I would be willing to spend some time integrating T5 as it’s really important for me to have this model as lightweight and fast as possible.
It should be feasible as T5 is in Export πŸ€— Transformers Models.

I know it’s only a draft and I’m really sorry that I used an early work PR :confused: However, it works great, bravo! If I can be of any help please let me know.

Thanks in advance,
Have a great day.

For the posterity or people searching to solve the same problem :

After a bit of research, the only missing piece would be adding an onnxruntime/transformers/onnx_model_t5.py that is being instantiated by optimum so I guess the problem is not on the optimum end but on onnxruntime.

I’m using Bart for sentence infilling and was also wondering about Optimum. I’m assuming it isn’t currently supported but is there an ETA (or somewhere to keep track of progress) on this kind of conditional generation with seq2seq?


Hi @ierezell and @jbmaxwell,

Thanks for the feedback @ierezell, we are very pleased to hear that you were able to easily use our ORTModelForSeq2SeqLM class. You are right, this should be added on the ONNX Runtime side.

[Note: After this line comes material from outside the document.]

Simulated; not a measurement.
{"formula": "Ac3SbS6", "space_group": "Cmc2_1", "property": "electric field gradients and quadrupole couplings", "method": {"name": "r²SCAN+rVV10", "program": "dft", "known_error": "In our tests on 74 crystals, 83 quadrupole couplings of various elements lay typically 10% from the measured ones, and within 25% four times in five, though small ones can be far off."}, "notes": ["The gradients are for atoms at rest. Vzz is the tensor's principal value of largest size. A coupling is the size of eQVzz/h, for the isotope's tabulated quadrupole moment Q (Stone, IAEA, INDC(NDS)-0833, 2021). A site's number counts its element's sites in the structure's order.", "Spin–orbit coupling is left out, which can move the gradients at and beside Sb. In our tests it moved some heavy elements' by next to nothing, and Bi's in Bi₂Se₃ by over half.", "We haven't compared a gradient at Ac1 and Ac2 with measurement, so the known error doesn't cover it.", "The remaining notes are on the crystal's structure and ground state.", "The gap in r²SCAN+rVV10 is typically 20 to 30% too narrow, by our tests."], "values": {"sites": {"Ac1": {"Vzz_1e21_V_per_m2": -15.7, "asymmetry": 0.17}, "Ac2": {"Vzz_1e21_V_per_m2": -20.9, "asymmetry": 0.77}, "Sb": {"Vzz_1e21_V_per_m2": -12.0, "asymmetry": 0.52, "Vzz_axis": "at 47° to its shortest bond (to S)", "isotope": "121Sb", "quadrupole_coupling_size_MHz": 157, "highest_NQR_line_MHz": 45.0}, "S1": {"Vzz_1e21_V_per_m2": 5.6, "asymmetry": 0.27, "isotope": "33S", "quadrupole_coupling_size_MHz": 9.4, "highest_NQR_line_MHz": 4.75}, "S2": {"Vzz_1e21_V_per_m2": 6.6, "asymmetry": 0.2, "isotope": "33S", "quadrupole_coupling_size_MHz": 11.1, "highest_NQR_line_MHz": 5.57}, "S3": {"Vzz_1e21_V_per_m2": 12.5, "asymmetry": 0.2, "isotope": "33S", "quadrupole_coupling_size_MHz": 21.0, "highest_NQR_line_MHz": 10.6}, "S4": {"Vzz_1e21_V_per_m2": -0.97, "asymmetry": 0.15, "isotope": "33S", "quadrupole_coupling_size_MHz": 1.64, "highest_NQR_line_MHz": 0.821}}}, "structure": {"cell": {"a": 11.414, "b": 14.275, "c": 7.249}, "sites": [["Ac", "4a", 0, 0.1011, 0], ["Ac", "8b", 0.1866, 0.3963, 0.0735], ["Sb", "4a", 0, 0.3281, 0.6031], ["S", "4a", 0, 0.2704, 0.2338], ["S", "4a", 0, 0.4831, 0.8258], ["S", "8b", 0.1576, 0.2443, 0.7705], ["S", "8b", 0.1632, 0.0213, 0.2853]], "relaxed_in": "r²SCAN+rVV10", "starting_structure": "a calculated one from the Alexandria database"}, "ground_state": {"method": "r²SCAN+rVV10", "program": "dft", "energy_above_hull_meV_per_atom": 40, "magnetic_order": "none"}, "notes_on_the_results": {"notes": ["By Löwdin's projections, Sb's p orbital along the axis of Vzz holds 0.83 electrons, and the two across it 0.74 each on average. These counts move charge from anions to cations, so they compare only between sites with like neighbours, and to about 0.03 electron. In our tests an imbalance of under 0.2 electron followed the gradient poorly."]}, "run_times": {"this_property": ["r²SCAN+rVV10 single point with electric field gradients (20 atoms, 64 k-points): 33 s on 16 vCPUs (Intel Xeon).", "r²SCAN+rVV10 single point (20 atoms, 64 k-points): 48 s on 16 vCPUs (Intel Xeon).", "Together these used 22 vCPU-minutes."]}}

Concerning seq2seq model inference @jbmaxwell, you can see the progress here, this PR should be merged this week or the following.


Hi @echarlaix,

Thanks for the reply :slight_smile:

I opened and issue here if you want to track status/progress of onnx/onnxruntime for T5 models.

Have a great day.

1 Like

Thanks a lot for taking care of this @ierezell, that will be a great addition :hugs:

1 Like

Hi @pierreguillou, @ierezell and @jbmaxwell,

The PR for inference of Seq2Seq models is merged.


Many thanks @echarlaix !

One question: until now, one useful solution in order to use T5 with ONNX Runtime was the library fastT5 (see Search results for 'fastT5' - Hugging Face Forums).

If I understood correctly, Optimum can now be used with T5, which means that Optimum allows us to do everything (and more?) on T5 that fastT5 allowed. Yes?

Currently ORTModelForSeq2SeqLM allows the inference of different type of architecture (such as T5 but also Bart, MBart, M2M100 and others). We are also working on the refactorization of our ORTOptimizer / ORTQuantizer classes to be able to easily optimize and dynamically quantize those models.

1 Like

Hello, first of all, I’d like to appreciate the entire team responsible for the development of Optimum. It has relived the most important problem related to transformers for production. However, can you please share a code snippet of how to use ORTModelForSeq2SeqLM for models like BART & T5?

1 Like

Hi @nid989 ! You can find usage examples in our documentation :hugs:

1 Like

@echarlaix On the gpu, when the sentence is long, the onnx model reasoning becomes slow. Can this be solved? The quantization speed of the onnx model gpu of the m2m100 is slower because AutoQuantizationConfig.avx512_ Does VNNI only support CPU?